Cal-Maine Foods Reports First Quarter Fiscal 2018 Results
Cal-Maine Foods, Inc. (NASDAQ: CALM) today reported results for the first quarter of fiscal 2018 ended September 2,
2017.
Net sales for the first quarter of fiscal 2018 were $262.8 million compared with $239.8 million for the prior-year period. The
Company reported a net loss of $16.0 million, or $0.33 per basic and diluted share, for the thirteen weeks ended September 2,
2017, compared with a net loss of $30.9 million, or $0.64 per basic and diluted share, for the year-earlier period.
Dolph Baker, chairman, president and chief executive officer of Cal-Maine Foods, Inc., stated, “We are pleased to report higher
sales for the first quarter of fiscal 2018 compared with the same period last year, in spite of the ongoing challenges and price
volatility in the egg markets. The first quarter of our fiscal year is typically a seasonally slow period for our business. While
we are disappointed to report a loss for the quarter, we are encouraged by the year-over-year improvement in our performance. Our
results reflect continued solid retail demand and a modest increase in both volumes and prices compared with the first quarter of
fiscal 2017. Market prices for conventional shell eggs moved higher over the summer, and our average customer selling prices for
all eggs were up 6.8 percent in the first quarter compared with a year ago. Market prices have significantly improved since the end
of the quarter and are currently trending well above levels from a year ago.
“Following the 2015 avian influenza (AI)-related laying hen losses, producers repopulated their flocks and the younger, more
productive hen population produced a higher number of eggs. Total supply still remained high through the first quarter in relation
to overall market demand trends. According to Nielsen data, retail demand has been in line with normal seasonal trends and
continues to show year-over-year improvement. However, lower institutional demand for egg products and reduced export demand have
resulted in an oversupply environment and created additional pricing pressures. The USDA reports that shell egg exports have
returned to historical levels since the beginning of calendar 2017, but are still below the peak levels reached prior to the AI
outbreak. We are encouraged that the export outlook has improved for both shell eggs and egg products. While overall market
conditions are more favorable than a year ago, we do not expect any sustained improvement in pricing until we have a more stable
supply and demand balance. The most recent USDA reports indicate the chick hatch has been trending down for most of the past year
compared with the previous year, which could influence future supply levels.

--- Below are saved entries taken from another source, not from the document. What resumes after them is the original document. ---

{"formula": "SrB6", "sg": "Pm-3m", "xc": "DFT-r2SCAN", "formation energy from the elements [eV atom⁻¹]": -0.53, "expt.": "formation enthalpy -50.4 kcal/mol (298 K)"}
{"formula": "zinc-blende GaAs", "sg": "F-43m", "case": "on the r2SCAN structure", "xc": "r2SCAN0", "calculated energy band gap [eV]": 2.20, "expt.": "band gap 1.4 eV (zincblende)"}
{"formula": "fayalite (Fe2SiO4)", "xc": "DFT (LDA)", "remark": "in its own antiferromagnetic order", "net magnetization [μB/atom]": 0.00}
{"formula": "6H-B phase of Ba3NiSb2O9", "xc": "r2SCANh", "spin moment at the Ni site [Bohr magnetons]": 1.68}
{"formula": "LaSbS2Br2", "sg": "P21/c", "xc": "DFT-PBE", "formation energy from the elements [eV atom⁻¹]": -1.32}
{"formula": "LiSrAl3N4 (lithium strontium aluminum nitride)", "sg": "P-1", "xc": "RPBE", "formation energy from the elements [eV atom⁻¹]": -0.99}
{"formula": "hexagonal Sc3In", "xc": "rVV10", "a-axis length [Å]": 6.416, "lattice constant c [Å]": 5.211, "expt.": "a = 6.421, c = 5.183 Å (D0_19)"}
{"formula": "hexagonal Na3Sb", "sg": "P6_3/mmc", "xc": "RPBE", "a-axis length [Å]": 5.455, "lattice constant c [Å]": 9.707, "expt.": "a = 5.355, c = 9.496 Å (Na3As type)"}
{"formula": "ZnWO4 (zinc tungsten oxide)", "sg": "P2/c", "xc": "r2SCAN+rVV10", "C33 [GPa]": 308, "C44 [GPa]": 71.3, "C66 [GPa]": 32.4}
{"formula": "monoclinic Al2Mo3O12", "xc": "B3LYP", "volume [Å^3/atom]": 15.7}
{"formula": "MnPd intermetallic", "sg": "Pm-3m", "xc": "AM05", "volume [Å^3/atom]": 13.8, "expt.": "volume 15.63 Å³/atom (diffraction)"}
{"formula": "cubic NiO", "xc": "vdW-DF2", "bulk modulus B_0 [GPa]": 165, "expt.": "bulk modulus 195 GPa (bunsenite, adiabatic, compression data refitted with Birch-Murnaghan equation)"}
Simulation summary

r2SCAN predicts that GaGeSe in R3̄m has an ε∞ (r2SCAN) of 8.41. r2SCAN gives Ti₃Pd₂AuBN₂ in P3m1 a formation energy from the elements of -1.1 eV atom⁻¹. PBEsol predicts that PdGaSn in F4̄3m has a magnetic moment of 0.0 Bohr magnetons per atom. HSEsol predicts that K8Ba8Nb8TeS31 in Pm has a bandgap calculated with spin–orbit coupling (SOC) of 2.84 eV, a mass density of 3.43 g cm⁻³ and a decomposition energy ΔEd (compound minus competing phases) of 12 meV atom⁻¹. r2SCANh gives TiWFe4Al2 in P4/mmm a volume per atom of 12 Å3/atom. r2SCAN predicts that Cu₅Sc₃In₂O₁₀ in P1̄ has a volume per atom of 13 Å3/atom. PBEsol gives CsSc3Zr2N6 in P-3m1 a mass density of 5.64 g cm⁻³ and a decomposition energy ΔEd (compound minus competing phases) of 62 meV atom⁻¹. r2SCAN+rVV10 predicts that the (010) surface of Cs2GeCl4 in C2/m has a surface energy of 0.2 J/m².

“Specialty eggs, excluding co-pack sales, accounted for 21.7 percent of our total sales volume for the first quarter of fiscal
2018, compared with 22.9 percent for the same period a year ago. Specialty egg revenue was 39.6 percent of total shell egg
revenues, compared with 46.7 percent for the first quarter of fiscal 2017. The average selling price for specialty eggs was down
4.8 percent compared with the first quarter of last year.

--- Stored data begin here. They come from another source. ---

Calculated properties

Calculations on WNpUB6 [P6mm] with r2SCAN meta-GGA yield a formation energy from the elements of -0.52 eV/atom.
With r²SCAN+rVV10, we obtain for CH4O3Se [P-1] a net magnetization of 0.00 Bohr magnetons per atom.
With r²SCAN+rVV10, we obtain for Cu2Ba3Cs2Sb2S10 [C2/m] a formation energy from the elements of -1.27 eV/atom.
Calculations on TlFeO2 [Ima2] with r²SCAN linear response, mean field yield a linear-response MFA antiferromagnetic transition temperature T_N of 1475 K.
Calculations on K2Tl4C3O9 [Cm] (gap: HSE06, wavelength: 589, thickness: 500) with r2SCAN meta-GGA yield a calculated E_P at the smallest direct gap of 0.18 eV.
With DFT (PBE), we obtain for Zn3Be2O5 [Cmc21] a formation energy from the elements of -1.91 eV/atom.
Calculations on Ge2H7Cl3 [P1] with r²SCAN+D4 yield a V/N of 18.3 Å³ per atom.
With r²SCAN+U, we obtain for TiNiO2F2 [I4_1md] a largest altermagnetic band splitting of 0.32 eV, an avg. altermagnetic splitting ΔE_avg of 0.093 eV and an energy by which the lowest altermagnetic ordering is favored over its best non-AM competitor of 1.2 meV per magnetic atom.
Calculations on Mn4Li6Sb5 [I-4] with r2SCAN meta-GGA yield a net magnetization of 1.27 Bohr magnetons per atom.
With HSE06 hybrid DFT, we obtain for SnBaLi2S4 [I-42m] a calculated energy band gap of 3.51 eV. In the lab, it shows a band gap of 3.07 eV (powder).
Calculations on anticotunnite Cs2S with r2SCAN meta-GGA yield a ρ_calc of 4.05 g cm⁻³, an energy relative to the most stable decomposition products of 5 meV/atom and a cohesion energy of 2.66 eV/atom. As measured, it has a density of 4.15 g/cm³ (pycnometric) and a cohesive energy of 2.74 eV per atom (heats of formation).
Calculations on CrRbCl4 [P4/mmm] with r²SCAN+U yield a V/N of 28.9 Å³ per atom.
α-MoCl3, isolated sheet, thickness 1 layer by rev-vdW-DF2 => E_vac − E_CBM 5.05 eV
CdHfO3(11-20) slab (space group R3c, #161), 8.3 Å slab by PBE => E_vac − E_CBM 4.00 eV
GaInO3(0001) slab (space group R-3, #148), 4.7 Å slab by PBEsol => E_vac − E_CBM 3.96 eV
rhombohedral Bi2Se3 (space group R-3m, #166), isolated sheet, 2-layer-thick film by rev-vdW-DF2 => E_vac − E_CBM 5.31 eV
Cd2HgCl6, neutral Cd vacancy in a sheet, 27-atom cell by HSE06@PBE => E_vac − E_CBM 7.92 eV
3R-MoSSe (space group R3m, #160), isolated sheet, 4-layer-thick film by PBE+D3(BJ) (remark: doubtful) => E_vac − E_CBM 3.60 eV
Bi2SSeTe (space group R3m, #160), isolated sheet, 3-layer-thick film by PBEsol+D3(BJ) (remark: doubtful) => E_vac − E_CBM 4.53 eV
MgHgSeTe(11-20) slab (space group R3m, #160), 4.4 Å slab by PBE => E_vac − E_CBM 3.35 eV
CdSiCS(11-20) slab (space group P3m1, #156), 10.0 Å slab by PBEsol => E_vac − E_CBM 3.99 eV
tetragonal ZrO2(100) slab, 3.6 Å slab by r2SCAN+rVV10 => E_vac − E_CBM 2.41 eV [observed: ZrO2 (phase not stated): electron affinity 2.07 eV]
GaAl4Sb5 (space group Imm2), (100) surface, 8.7 Å film by TPSS => E_vac − E_CBM 4.03 eV
Au2O3(010) slab (space group Fdd2, #43), 12.8 Å slab by LDA => E_vac − E_CBM 6.69 eV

Calculated properties

1. niobium tungsten selenide (NbWSe4) (space group Pmmn), neutral Li at an interstitial site (Li_i), 24-atom cell: GFN1-xTB (tight binding) DOS near E_F (about ±0.4 eV) 0.457 states/eV per atom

“Our specialty egg business remains an important area of focus for our growth strategy, and we have made investments in our
operations and production capacity to meet expected demand trends. As reported, many food service providers, national restaurant
chains and major retailers, including our largest customers, have made public commitments to transition away from conventional eggs
and exclusively offer cage-free eggs by future specified dates. However, the higher price gap between conventional eggs and
specialty eggs has resulted in reduced demand for specialty eggs. We have adjusted our production levels in line with current
customer demand for cage-free eggs, and we are well positioned to increase our capacity when demand trends change. Above all, we
will continue to support our customers with a favorable product mix that includes cage-free eggs, as well as other healthy and
affordable options for consumers including conventional, nutritionally enhanced and organic eggs.”
Baker added, “Our operations ran well during the summer months, and our farm production costs per dozen were down 6.1 percent
over the prior-year period. We remain focused on managing our operations in an efficient and responsible manner, regardless of
market conditions. While the recent hurricanes that hit the United States following the quarter caused disruptions to our
operations in Texas, Florida and Georgia, we were fortunate to not sustain any material loss of egg production. We commend the
heroic efforts of Cal-Maine Foods employees across our operations who supported these affected locations and worked tirelessly to
continue production under such extraordinary conditions.
“For the first quarter of fiscal 2018, our feed costs per dozen produced were down 13.0 percent compared with a year ago, as we
benefited from favorable supplies of grain from last fall. While grain prices have been volatile, this year’s USDA harvest
estimates indicate we should have an ample supply of our primary feed ingredients in fiscal 2018,” said Baker.
Pursuant to Cal-Maine Foods’ variable dividend policy, for each quarter for which the Company reports net income, the Company
pays a cash dividend to shareholders in an amount equal to one-third of such quarterly income. Following a quarter for which the
Company does not report net income, the Company will not pay a dividend with respect to that quarter or for a subsequent profitable
quarter until the Company is profitable on a cumulative basis computed from the date of the last quarter for which a dividend was
paid. Therefore, the Company did not pay a dividend with respect to the fourth quarter of fiscal 2016, or any quarter of fiscal
2017, and will not pay a dividend for the first quarter of fiscal 2018. At September 2, 2017, cumulative losses that must be
recovered prior to paying a dividend were $90.6 million.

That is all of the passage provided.